It is much that this point of faith should not be delivered in any of those ancient expositions of the Creed (made by St. Austin, Ruffin, etc.) which enlarge it to necessary points of doctrine, connected with the articles therein, especially with that of the Catholic Church, to which the pope's authority hath so close a connexion; that it should not be touched in the

catechetical discourses of Cyril, Ambrose, etc.; that in the systems of divinity composed by St. Austin, Lactantius, etc., it should not be treated on: the world is now changed; for the Catechism of Trent doth not overlook so material a point; and it would pass for a lame body of theology which should omit to treat on this subject.

It is more wonderful, that this point should never be defined, in downright and full terms, by any ancient synod; it being so notoriously in those old times opposed by divers who dissented in opinion, and discorded in practice from the pope; it being also a point of that consequence, that such a solemn declaration of it would have much conduced to the ruin of all particular errors and schisms, which were maintained then in opposition to the church.

Indeed had this point been allowed by the main body of orthodox bishops, the pope could not have been so drowsy or stupid as not to have solicited for such a definition thereof; nor would the bishops have been backward in compliance thereto; it being, in our adversaries' conceit, so compendious and effectual a way of suppressing all heresies, schisms, and disorders (although indeed later experience hath showed it no less available to stifle truth, justice, and piety); the popes after Luther were better advised, and so were the bishops adhering to his opinions.

Whereas also it is most apparent that many persons disclaimed this authority, not regarding either the doctrines or decrees of the popes; it is wonderful that such men should not be reckoned in the large catalogues of heretics, wherein errors of less obvious consideration, and of far less importance, did place men; if Epiphanius, Theodoret, Leontius, etc., were so negligent or unconcerned, yet St. Austin, Philastrius,-western men, should not have overlooked this sort of desperate heretics: Aerius, for questioning the dignity of bishops, is set among the heretics; but who got that name for disavowing the pope's supremacy, among the many who did it (it is but lately, that such as we have been thrust in among heretics)?

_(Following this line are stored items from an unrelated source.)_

[DFT (PBEsol)] ordered Mg0.2Cd0.8Te (I-4m2, no. 119), -3% (001) biaxial strain: cell volume per atom = 33.3 Å³ per atom
[r2SCAN+SOC] TaPd (P4/nmm, no. 129): cell volume per atom = 16.4 Å³ per atom
[N12] PdAu (Pmma, no. 51): cell volume per atom = 16.1 Å³ per atom
[mBEEF] Ba3GeS2O3 (R3m, no. 160): cell volume per atom = 24.6 Å³ per atom
[PET-OMat-S (machine-learned potential)] α-AgGaO2: cell volume per atom = 12.5 Å³ per atom; vs observed: AgGaO2 (Pna21): volume 13.59 Å³/atom (293 K, diffraction)
[r2SCAN meta-GGA] PbGeSeTe (R3m, no. 160): cell volume per atom = 29.2 Å³ per atom
[r2SCAN meta-GGA] Ta5Bi (Cmmm, no. 65): cell volume per atom = 18.9 Å³ per atom
[optB88-vdW] MgTe (F-43m, no. 216): cell volume per atom = 34.6 Å³ per atom; vs observed: MgTe (P63mc): volume 32.42 Å³/atom (diffraction)
[r2SCAN meta-GGA] Cs2SnCl5Br (I4mm, no. 107): cell volume per atom = 32.9 Å³ per atom
[MACE-MPA-0 (machine-learned potential)] ordered Ga2BiAs0.5Sb0.5 (P3m1, no. 156): cell volume per atom = 29.8 Å³ per atom
[HSE06 hybrid DFT] Ga4NP2As (R3m): cell volume per atom = 18.6 Å³ per atom
[optPBE-vdW] GaTeI (P-1, no. 2): cell volume per atom = 37.6 Å³ per atom
[DFT (PBEsol)] La2PdCuGe2 (P-6m2, no. 187): cell volume per atom = 21.9 Å³ per atom
[DFT (PBEsol)] Al3B2As5 (R3m, no. 160), -2.4% (10-10) biaxial strain: cell volume per atom = 18.4 Å³ per atom
[GFN1-xTB (tight binding)] PtNi2Si4 (R-3m, no. 166), external pressure of 3 GPa: cell volume per atom = 14.8 Å³ per atom
[DFT-LDA] RbBeP (P-6m2, no. 187): cell volume per atom = 21.0 Å³ per atom
[PET-OMAD-S (machine-learned potential)] TiTaW2 (F-43m): cell volume per atom = 16.1 Å³ per atom
[r2SCAN meta-GGA] MoRuIrO6 (P3m1, no. 156), +1% (0001) biaxial strain: cell volume per atom = 9.8 Å³ per atom
[HSE06 hybrid DFT] Fe3PdB2 (Fmm2, no. 42): cell volume per atom = 10.2 Å³ per atom
[DFT (PBEsol)] MgSiP2 (Pna21): cell volume per atom = 20.8 Å³ per atom; vs observed: MgSiP2 (I-42d): volume 20.65 Å³/atom (diffraction)
[DFT (PBEsol)] ZrHfZn4 (F-43m): cell volume per atom = 15.9 Å³ per atom
[r2SCAN+SOC] CaPt2Ge2 (I4/mmm, no. 139): cell volume per atom = 18.9 Å³ per atom
[GFN1-xTB (tight binding)] ordered Ga0.5Al0.5P (I-42d, no. 122), +1.5% (001) biaxial strain: cell volume per atom = 22.2 Å³ per atom
[DFT (PBEsol)] RuAl3 (Pm-3n, no. 223): cell volume per atom = 14.4 Å³ per atom
[BEEF-vdW] BaMg2Au2 (I4/mmm, no. 139): cell volume per atom = 26.5 Å³ per atom
[DFT-LDA] SnTi2S6 (C2/m, no. 12): cell volume per atom = 19.5 Å³ per atom
[HSE06 hybrid DFT] CaIr2C2 (Fddd, no. 70): cell volume per atom = 13.8 Å³ per atom
[DFT (PBEsol)] ordered Mg1.5Zn1.5Y2Mn (I4/mmm, no. 139): cell volume per atom = 20.8 Å³ per atom
[r2SCAN meta-GGA] TaNb2Cr2Mo (Cmmm, no. 65), -2.4% (010) biaxial strain: cell volume per atom = 15.0 Å³ per atom
[DFT (PBEsol)] HfZrCo2Cd (C2, no. 5): cell volume per atom = 16.2 Å³ per atom
[DFT (PBEsol)] Au, +1% [110] uniaxial strain: cell volume per atom = 17.0 Å³ per atom; vs observed: unstrained Au (Fm-3m): volume 16.88 Å³/atom (293 K, diffraction)
[DFT (PBEsol)] NaLaS2 (R-3m, no. 166): cell volume per atom = 24.8 Å³ per atom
Calculated properties

crystal & case & method & remark & E^f (q = -1), H-passivated site as reference [eV] \\
\hline
O dangling bond (backed by one Si) near the interface of SiO2 on Si(001) under 1.5% biaxial tension & a-SiO$_{2}$, 5.4 Å from interface 1, E$_{F}$ at Si VBM, chemical potential from the H$_{2}$ molecule & r2SCAN & one site in one model; not checked against measurements & 2.52 \\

At the r²SCAN+rVV10//rev-vdW-DF2 level, AlH2 on Ru(0001) (remark: the same calculation in rev-vdW-DF2 missed its lab check) shows an E_form (ref. Al(s), H2(g)) of -1.90 eV.
According to HISS, N on O's site in amorphous InGaZnO4 (at an O site originally bonded to Zn at 1.97 Å, Ga at 2.01 Å, In at 2.11 Å, In at 2.54 Å, Fermi level at the conduction band minimum, against ½N2 and ½O2) (remark: a learned potential made the glass; not checked against measurements, and a related check on crystals missed; one site in one model) has a defect formation energy, q = +1 of 6.36 eV and a defect formation energy, q = -1 of 3.95 eV.
At the optB88-vdW//rev-vdW-DF2 level, SiH3SiH2 on Mo(321) (remark: the same calculation in rev-vdW-DF2 missed its lab check; an adsorbate has partly split; some starts fell apart, so it may be short-lived) shows a ΔE_form (ref. SiH4(g) and H2(g)) of -3.03 eV.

Whereas no point avowed by Christians could be so apt to raise offence and jealousy in pagans against our religion as this, which setteth up a power of so vast extent and huge influence; whereas no novelty could be more surprising or startling, than the erection of an universal empire over the

consciences and religious practices of men; whereas also this doctrine could not but be very conspicuous and glaring in ordinary practice; it is prodigious, that all pagans should not loudly exclaim against it.

It is strange that pagan historians (such as Marcellinus, who often speaketh of popes, and blameth them for their luxurious way of living and pompous garb; as Zozimus, who bore a great spite at Christianity; as all the writers of the imperial history before Constantine) should not report it, as a very strange pretence newly started up.

It is wonderful that the eager adversaries of our religion (such as Celsus, Porphyry, Hierocles, Julian himself) should not particularly level their discourse against it, as a most scandalous position and dangerous pretence, threatening the government of the empire.

It is admirable that the emperors themselves, inflamed with emulation and suspicion of such an authority (the which hath been so terrible even to Christian princes), should not in their edicts expressly decry and impugn it; that indeed every one of them should not with extremest violence implacably strive to extirpate it.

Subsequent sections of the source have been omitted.